The Pay for Performance Act of 2009 passed in the U.S. House of Representatives last Wednesday. Though the bill was sparked greatly by the backlash against the March 15 payment by AIG of $165 million in employee retention bonuses, it does have implications for the meetings and travel industry as well.

The bill gives U.S. Treasury Secretary Timothy Geithner the power to "prohibit unreasonable and excessive compensation and compensation not based on performance standards." The Treasury Department would be able to provide guidance on what defines "unreasonable and excessive" for companies that have received money from its $700 billion rescue fund.

Why is this news to the meetings industry? Because of Rep. Barney Frank, D-Mass., specific clarification that the legislation deals with compensation, not travel, and in fact assures that any incentive that is performance based is allowed.

Rep. Shelly Berkley, D-Nev., requested a clarification from Rep. Barney on the legislation, saying, "During the past few months, legitimate business travel for meetings, events and incentive programs has dramatically decreased across the country, particularly in my district of Las Vegas. The decline is due in part to the state of our economy but also to the perception that Washington is seeking to limit these legitimate business practices...I would like to clarify with the chairman that nothing in this bill or the amendments to be offered today would discourage or limit the use of meetings, events or incentive travel organized by a company that serve legitimate business purposes."

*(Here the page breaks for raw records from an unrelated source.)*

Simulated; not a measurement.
{"formula": "TiCoIn", "space_group": "P-62m", "property": "orbital make-up of the electronic states", "method": {"name": "r²SCAN, with Löwdin's projections of the states", "program": "our DFT code", "known_error": "In our tests on 61 crystals, our DFT code and VASP agreed within 0.05 eV on a centre and 1 point on a share nine times in ten, but another choice of orbitals often changes a share by 10 to 60% of itself, and typically moves a centre by 0.1 eV, or by 0.3 for an early metal's d and 0.7 for a metal's p."}, "notes": ["Our DFT code projects the states on free atoms' orbitals, made orthogonal by Löwdin's method, and our own script averages over energy, so counts and shares are approximate.", "A shell's centre is the mean energy of the middle 80% of its filled states, over all its element's atoms, and its marks are the means around their 10% and 90% points. Its count includes its share of the bonds, so a formally empty shell has one too.", "Energies are from the Fermi level, and states are counted down to −12 eV, or −17 for Ti 3d, In 5s and In 5p. A shell may have gaps between its marks, so its centre is a mean and needn't be a level. Weight in a distant band can pull a mark far out, and the centre too.", "Densities of states are of both spins, and are converged to about 5%, except beside narrow peaks and in dips. Those at the Fermi level are averaged over about 0.1 eV, so beside a steep edge they take in its tail.", "The rest of the states lies in shells that aren't named, such as most elements' outer s, or in no orbital, as between the atoms. Most metals' empty p shells aren't projected on, so their neighbours' counts and shares take in part of that weight.", "These states are calculated without spin–orbit coupling, which would split In 5p.", "The remaining notes are on the crystal's structure and ground state.", "r²SCAN puts the magnetic metals Cr, Fe and Co too low in energy beside many of their compounds, so one that has been made can seem unstable, most of all where that element is among its competing phases.", "r²SCAN can give a metal moments that are too large, or that the real one lacks, and can choose the wrong order."], "caution": "The crystal's structure or ground state is in some doubt; see the notes after the results.", "values": {"filled_shells": {"Ti 3d": {"electrons_per_atom": 2.9, "centre_eV": -1.51, "lower_mark_eV": -4.0, "upper_mark_eV": -0.3}, "Co 3d": {"electrons_per_atom": 7.9, "centre_eV": -1.7, "lower_mark_eV": -3.0, "upper_mark_eV": -0.6}, "In 5s": {"electrons_per_atom": 1.2, "centre_eV": -6.24, "lower_mark_eV": -8.5, "upper_mark_eV": -2.6}, "In 5p": {"electrons_per_atom": 2.6, "centre_eV": -2.93, "lower_mark_eV": -6.4, "upper_mark_eV": -0.5}}, "states_at_the_fermi_level_per_eV_per_atom": 0.6, "mean_states_per_eV_per_atom_in_ranges_from_the_fermi_level": {"−1.5 to 0 eV": 1.34, "−0.3 to 0 eV": 0.89, "0 to 0.3 eV": 0.35, "0 to 1.5 eV": 0.76}, "shares_at_the_fermi_level_percent": {"Ti 3d": 43, "Co 3d": 31, "In 5p": 18, "In 5s": 1, "the rest": 7}, "states_at_the_fermi_level_per_eV_per_atom_of_its_element": {"Ti 3d": 0.77, "Co 3d": 0.56, "In 5s": 0.013, "In 5p": 0.32}}, "structure": {"cell": {"a": 7.261, "c": 3.106}, "sites": [["Ti", "3f", 0.3876, 0, 0], ["Co", "1a", 0, 0, 0], ["Co", "2d", "1/3", "2/3", 0.5], ["In", "3g", 0.7197, 0, 0.5]], "relaxed_in": "r²SCAN", "starting_structure": "a guess, made by putting other elements into a known structure and scaling its cell"}, "ground_state": {"method": "r²SCAN", "program": "our DFT code", "energy_above_hull_meV_per_atom": 161, "magnetic_order": "ferrimagnetic", "kind_of_order_is_decided_in_this_method": false}, "notes_on_the_results": {"notes": ["Within 1.5 eV of the Fermi level the density of states, per eV and atom and averaged over about 0.1 eV, is highest (1.97) at −0.95 eV. It stays above half of that from −2.68 to −0.38 eV, which reaches beyond those 1.5 eV. Within 1.5 eV of the Fermi level it is lowest (0.25) at +0.35 eV.", "The remaining notes are on the crystal's structure and ground state.", "The magnetic order is undecided, since most of the net moment is that of Co spins, alone or in chains or layers, on which the other spins' couplings largely cancel, and no order was obtained that differs only in that these alternate."]}, "run_times": {"this_property": ["Our DFT code, r²SCAN single point with density of states (9 atoms, 396 k-points, 2,541-point k-mesh for the density of states, spin-polarised): 44 s on 16 vCPUs (AMD EPYC)."]}}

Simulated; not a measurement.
{"series": "Thermal ALD on TiSi(210) from TiI4", "what_changes": "the co-reactant", "about": "These values are gathered from the members' own records, and the series may have further members that aren't given here. A pair of members is compared in the methods that have both. The methods disagree on it if two put it in opposite orders, each by more than any stated margin, and it's otherwise too close to tell if one is within that margin. Signs are counted likewise. A percentage is null where the mean size is within the margin. Agreement between methods doesn't show that they're right.", "quantities": [{"quantity": "the width of the film's window of self-limited growth up to 400 °C, in K (25 for each temperature in it)", "methods_and_checks": ["Our own mean-field simulations of thermal ALD on one face of the film, every 25 °C from 50 to 650 °C, with rate constants from plane-wave DFT: rev-vdW-DF2's structures and vibrations, and each functional's single points. Doses are 10 Pa of the precursor for 2 s and 100 Pa of each co-reactant for 10 s. optB88-vdW is close kin to rev-vdW-DF2, and RPBE has no dispersion, which can give a molecule a false barrier to landing. The model has only the film's own surface and buries free carbon only where a quantity says so, so it can miss the decomposition that ends a real window. It assumes that by-products never return, so that an uphill cycle can run, that a dose of Si or B limits itself, and that just one layer of a compound film can react in a cycle, and mixes freely. It also assumes that H and a co-reactant's own species don't crowd the precursor's, though in DFT's layers they do. Many windows rest on that, so a note gives rev-vdW-DF2's value with shared crowding where it differs. Each cycle has its own list of steps, whose choice can change a carbon-bearing precursor's growth hundreds of times, and decide whether there is any. A full layer can jam, since a step's products need their whole size in it, which can give a false lack of growth. Growth can be very sensitive to those sizes: making one residue 7% smaller cut one cycle's a hundredfold, and giving fragments that differ only in H their own sizes, in place of one, moved some onsets by over 200 K, in several functionals alike. Growth counts as the film's where it's near its composition, the precursor doesn't go on depositing with its residues, and no one foreign solid stays favoured, with over one atom a nm² of its foreign elements on the face, through all the doses (in unlimited growth, the precursor's). One usually is after some dose, so a real film may be impure. All four functionals put every checked deposition from a halide, a carbonyl or RuO4 too far uphill, by about half of its enthalpy's mean size, so a lack of growth, or etching, may be false even where they agree. This model missed our pass mark against published processes (70% of each outcome right, and temperatures within 50 K, better than guessing their median and 75% in order). So did an earlier version, whose cases guided its changes. It ran at its own doses, on flat faces, and is fitted to no case, but wasn't built blind to any. Growth counted, self-limited or not, at any temperature that the paper tried, unless one foreign solid stayed favoured. The figures are rev-vdW-DF2's. Its new cases are too few for a pass. Of 6 processes that grew the metal, it grew it in 3, but all of those are just old cases with one more dose. In 6 that grew an oxide or a nitride, it grew no metal, but nothing else either. For 7 precursors, its temperatures of decomposition were a mean 226 K from the published ones (43% of the absolute temperature; +162 K with its sign), or 123 K (24%; +37 K) if their carbon can become graphite, against 85 K for guessing their median. Many of the published ones are only upper bounds, and one is disputed. On the old cases, which are no test of the changes, it grew the metal in 19 of the 24 that did (RPBE in 4, and rev-vdW-DF2 in 1 if every adsorbate crowds every other), and wrongly in 3 of the 11 that didn't. It was off by 78 K (16%; +58 K) in 18 lowest reported temperatures of growth, against 47 K for guessing, and by 267 K (50%; +255 K) in 8 of decomposition, or 126 K (24%; +37 K) with graphite, against 86 K. Temperatures outside 50 to 650 °C count as those ends, and without graphite 9 of the 15 precursors didn't decompose below 650 °C. Most of the processes that grew the metal burn the ligands of Ru, Rh or Ir, and none confirms the model's growth from a chloride, or of a silicide or an aluminide."], "members": [{"member": "Si2H6", "rev-vdW-DF2": 0.0, "r²SCAN+rVV10": 0.0, "optB88-vdW": 0.0, "RPBE": 0.0}, {"member": "Si3H8", "rev-vdW-DF2": 0.0, "r²SCAN+rVV10": 0.0, "optB88-vdW": 0.0, "RPBE": 0.0}, {"member": "SiH2I2", "rev-vdW-DF2": 0.0, "r²SCAN+rVV10": 0.0, "optB88-vdW": 0.0, "RPBE": 0.0}, {"member": "SiH3N(CH3)2", "note": "Near or below the simulated amounts of C*, DFT's layers rebuild the face or react, so their saturation is unsure, and a real face may go on reacting.", "rev-vdW-DF2": 0.0, "r²SCAN+rVV10": 0.0, "optB88-vdW": 0.0, "RPBE": 0.0}, {"member": "SiH4", "rev-vdW-DF2": 0.0, "r²SCAN+rVV10": 0.0, "optB88-vdW": 0.0, "RPBE": 0.0}, {"member": "SiH4 and then H2", "rev-vdW-DF2": 0.0, "r²SCAN+rVV10": 0.0, "optB88-vdW": 0.0, "RPBE": 0.0}], "agreement": {"margin": 25.0, "all methods but RPBE": {"on_each_member's_sign": {"agree": 0, "disagree": 0, "too_close_to_tell": 6}, "on_each_pair's_order": {"agree": 0, "disagree": 0, "too_close_to_tell": 15}}, "all methods": {"on_each_member's_sign": {"agree": 0, "disagree": 0, "too_close_to_tell": 6}, "on_each_pair's_order": {"agree": 0, "disagree": 0, "too_close_to_tell": 15}}, "r²SCAN+rVV10 against rev-vdW-DF2": {"on_each_member's_sign": {"agree": 0, "disagree": 0, "too_close_to_tell": 6}, "on_each_pair's_order": {"agree": 0, "disagree": 0, "too_close_to_tell": 15}, "mean_difference": 0.0, "mean_absolute_difference_as_percent_of_the_mean_size": null, "mean_absolute_difference_in_changes_between_members_as_percent_of_their_mean_size": null}, "optB88-vdW against rev-vdW-DF2": {"on_each_member's_sign": {"agree": 0, "disagree": 0, "too_close_to_tell": 6}, "on_each_pair's_order": {"agree": 0, "disagree": 0, "too_close_to_tell": 15}, "mean_difference": 0.0, "mean_absolute_difference_as_percent_of_the_mean_size": null, "mean_absolute_difference_in_changes_between_members_as_percent_of_their_mean_size": null}, "RPBE against rev-vdW-DF2": {"on_each_member's_sign": {"agree": 0, "disagree": 0, "too_close_to_tell": 6}, "on_each_pair's_order": {"agree": 0, "disagree": 0, "too_close_to_tell": 15}, "mean_difference": 0.0, "mean_absolute_difference_as_percent_of_the_mean_size": null, "mean_absolute_difference_in_changes_between_members_as_percent_of_their_mean_size": null}}}]}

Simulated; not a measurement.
{"formula": "NaLiNbCl6", "space_group": "P-31c", "property": "orbital make-up of the electronic states", "method": {"name": "r²SCAN+rVV10, with Löwdin's projections of the states", "program": "our DFT code", "known_error": "In our tests on 61 crystals, our DFT code and VASP agreed within 0.05 eV on a centre and 1 point on a share nine times in ten, but another choice of orbitals often changes a share by 10 to 60% of itself, and typically moves a centre by 0.1 eV, or by 0.3 for an early metal's d and 0.7 for a metal's p."}, "notes": ["Our DFT code projects the states on free atoms' orbitals, made orthogonal by Löwdin's method, and our own script averages over energy, so counts and shares are approximate.", "A shell's centre is the mean energy of the middle 80% of its filled states, over all its element's atoms, and its marks are the means around their 10% and 90% points. Its count includes its share of the bonds, so a formally empty shell has one too.", "Energies are from the valence-band top, and states are counted down to −17 eV. A shell may have gaps between its marks, so its centre is a mean and needn't be a level. Weight in a distant band can pull a mark far out, and the centre too.", "The shares of the highest filled and the lowest empty state are means over any states that are degenerate with them. Those within 0.3 eV can differ, since a flatter band nearby can outweigh that state.", "The rest of the states lies in shells that aren't named, such as most elements' outer s, or in no orbital, as between the atoms. Most metals' empty p shells aren't projected on, so their neighbours' counts and shares take in part of that weight.", "The remaining notes are on the crystal's structure and ground state.", "Without a U, the gap in r²SCAN+rVV10 of a compound with moments on an open d shell can be several times too narrow.", "r²SCAN+rVV10 can choose the wrong magnetic order, or give one to a crystal that really has none."], "caution": "The crystal's structure or ground state is in some doubt; see the notes after the results.", "structure": {"cell": {"a": 6.348, "c": 11.951}, "sites": [["Na", "2b", 0, 0, 0], ["Li", "2c", "1/3", "2/3", 0.25], ["Nb", "2d", "2/3", "1/3", 0.25], ["Cl", "12i", 0.0131, 0.3637, 0.6331]], "relaxed_in": "r²SCAN+rVV10", "starting_structure": "a calculated one from the Alexandria database"}, "values": {"filled_shells": {"Nb 4d": {"electrons_per_atom": 3.5, "centre_eV": null, "lower_mark_eV": null, "upper_mark_eV": -0.2}, "Cl 3p": {"electrons_per_atom": 5.5, "centre_eV": -3.93, "lower_mark_eV": -5.4, "upper_mark_eV": -2.7}}, "shares_within_0.3_eV_of_the_valence_band_top_percent": {"Nb 4d": 68, "Cl 3p": 27, "the rest": 4}, "shares_within_0.3_eV_of_the_conduction_band_bottom_percent": {"Nb 4d": 73, "Cl 3p": 23, "the rest": 4}, "shares_of_the_highest_filled_state_percent": {"Nb 4d": 66, "Cl 3p": 32, "the rest": 2}, "shares_of_the_lowest_empty_state_percent": {"Nb 4d": 75, "Cl 3p": 20, "the rest": 6}, "other_spins_edge_below_the_valence_band_top_eV": 2.49, "other_spins_edge_above_the_conduction_band_bottom_eV": 0.45, "top_and_bottom_have_opposite_spins": false}, "ground_state": {"method": "r²SCAN+rVV10", "program": "our DFT code", "energy_above_hull_meV_per_atom": 20, "magnetic_order": "ferromagnetic", "kind_of_order_is_decided_in_this_method": false}, "notes_on_the_results": {"notes": ["Part of Nb 4d lies far down, among the s bands, which pull its lower mark down to −11.4 eV, and can pull its centre too, which comes out at −4.49 eV, so neither is given as a value.", "The remaining notes are on the crystal's structure and ground state.", "The magnetic order is undecided, since the lowest states are too close to rank with confidence.", "A distortion to a lower symmetry strains the crystal by up to 0.6% and shifts atoms by up to 0.02 Å, which is averaged out in the structure that is given."]}, "run_times": {"this_property": ["Our DFT code, r²SCAN+rVV10 single point with density of states (18 atoms, 108 k-points, 500-point k-mesh for the density of states, spin-polarised): 2.1 min on 16 vCPUs (Intel Xeon)."]}}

To this, Rep. Barney replied, "Yes, this bill deals with only with compensation, not with travel. Any incentive that is performance based would be fully allowed. In general, if you sold a certain number of things, you'd win a trip, that would be allowed. Specifically, it does not deal with travel for the business, and it would allow performance based incentives for this or any other purpose."

It's no surprise that such comments have led to some organizations to champion the legislation, such as the U.S. Travel Association. It detailed the legislation under the headline "Major Win: Washington Changing Tune Toward Business Travel."